Yet inside the music biz, this is a revolutionary release.  Not because of the content .. because of a potential new music industry standard being set.

Only in country music can hillbillies be revolutionary!

What makes the release unique is that it is a 6 track album:  Well short of the standard 10 to 15 tracks on most albums.

This is more than the over-used “six-pack” play on words.

Here is Blake:

“I think it’ll be how I do it until albums don’t exist anymore, which honestly I don’t think is that far away.  I don’t care how people buy music as long as they are interested enough to buy it.  And of course, Nashville’s gotta find a way to capitalize on that.”

To those of us living in the real world – not much revolutionary talk here.

We all wonder why CD’s have 4-5 tracks we like, and a bunch that we just skip over. But the music industry won’t go there.

Why the 12 song average?

Because it used to be 6 songs per side on a standard LP record.  No reason to change that, right?

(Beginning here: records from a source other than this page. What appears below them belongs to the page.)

Computed values

## Si2N2O [Cmc21], F on O's site next to a vacancy of N, charge -1, spin 1/2, about C1 symmetry, nucleus: Si with 1 O at 1.63 Å and 3 N at 1.72 to 1.73 Å, 2.99 Å from the atom with the most spin
hybrid DFT (HSE06) results
remark: the isotropic part lacks core polarization
weakest principal silicon-29 hyperfine coupling: -30.9 MHz
middle principal silicon-29 HFC value by magnitude: -31.0 MHz
²⁹Si HF tensor principal value A_ii (largest in magnitude): -36.9 MHz

## beta-Si3N4 [P6_3/m], N vacancy defect, charge -2, spin 1/2, on the N site with 3 Si at a mean 1.74 Å, about Cs symmetry, nucleus: Si with 4 N at 1.71 to 1.75 Å, 5.19 Å from the atom with the most spin, mean of 2 alike
hybrid DFT (HSE06) results
remark: the isotropic part lacks core polarization
weakest principal silicon-29 hyperfine coupling: -53.3 MHz
middle principal silicon-29 HFC value by magnitude: -53.5 MHz
²⁹Si HF tensor principal value A_ii (largest in magnitude): -61.2 MHz

## Si-I, substitutional Ge dopant paired with Cr at an interstitial site, charge +1, spin 5/2, about C2v symmetry, nucleus: Si with 4 Si at 2.35 to 2.36 Å, 4.53 Å from the atom with the most spin, mean of 4 alike
hybrid DFT (HSE06) results
remark: the isotropic part lacks core polarization
weakest principal silicon-29 hyperfine coupling: -2.01 MHz
middle principal silicon-29 HFC value by magnitude: -2.14 MHz
²⁹Si HF tensor principal value A_ii (largest in magnitude): -2.68 MHz

## α-quartz SiO2, O vacancy defect, charge -1, spin 1/2, about C1 symmetry, nucleus: Si with 3 O at 1.67 to 1.70 Å and 1 Si at 2.43 Å, with the most spin
hybrid DFT (HSE06) results
remark: a lower, rearranged state exists; the isotropic part lacks core polarization
weakest principal silicon-29 hyperfine coupling: -622 MHz
middle principal silicon-29 HFC value by magnitude: -635 MHz
²⁹Si HF tensor principal value A_ii (largest in magnitude): -723 MHz

## 4H-SiC, C-site F paired with a C vacancy defect, 4H polytype, charge +2, spin 1/2, on the quasi-cubic site of C and the quasi-cubic site of C, about C1 symmetry, nucleus: Si with 3 C at 1.87 to 1.90 Å and 1 Si at 2.65 Å, with the most spin
hybrid DFT (HSE06) results
remark: the isotropic part lacks core polarization
weakest principal silicon-29 hyperfine coupling: -212 MHz
middle principal silicon-29 HFC value by magnitude: -215 MHz
²⁹Si HF tensor principal value A_ii (largest in magnitude): -316 MHz

## zinc-blende Si0.5Ge0.5, Ge vacancy defect paired with F at an interstitial site, an ordered alloy, charge -2, spin 1/2, about Cs symmetry, nucleus: Si with 4 Ge at 2.40 to 2.42 Å, 6.27 Å from the atom with the most spin, mean of 2 alike
hybrid DFT (HSE06) results
remark: the isotropic part lacks core polarization
weakest principal silicon-29 hyperfine coupling: -11.1 MHz
middle principal silicon-29 HFC value by magnitude: -11.4 MHz
²⁹Si HF tensor principal value A_ii (largest in magnitude): -17.8 MHz

## bixbyite In2O3 [Ia-3], In-site Si paired with an O self-interstitial, charge 0, spin 1/2, on the In site with 6 O at a mean 2.19 Å, about C1 symmetry, nucleus: Si with 4 O at 1.62 to 1.68 Å, part of the defect, 3.49 Å from the atom with the most spin
hybrid DFT (HSE06) results
remark: this charge is never the stable one; the isotropic part lacks core polarization
weakest principal silicon-29 hyperfine coupling: -4.08 MHz
middle principal silicon-29 HFC value by magnitude: -4.70 MHz
²⁹Si HF tensor principal value A_ii (largest in magnitude): -15.3 MHz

It’s also the way they have justified the $15 price for CD’s before Walmart slapped ‘em down to $10.

Hillbilly Bone is a really good country album.  How cool that it’s not cluttered up with a bunch of album tracks that nobody wants – and that the artist won’t even play in concert.  I think the term used was filler tracks.

Filler is waste in the 140 Character World.

Waste is not cool.

Cool that Blake sees this.

BTW:  All About Tonight is the next album:  the title track is great.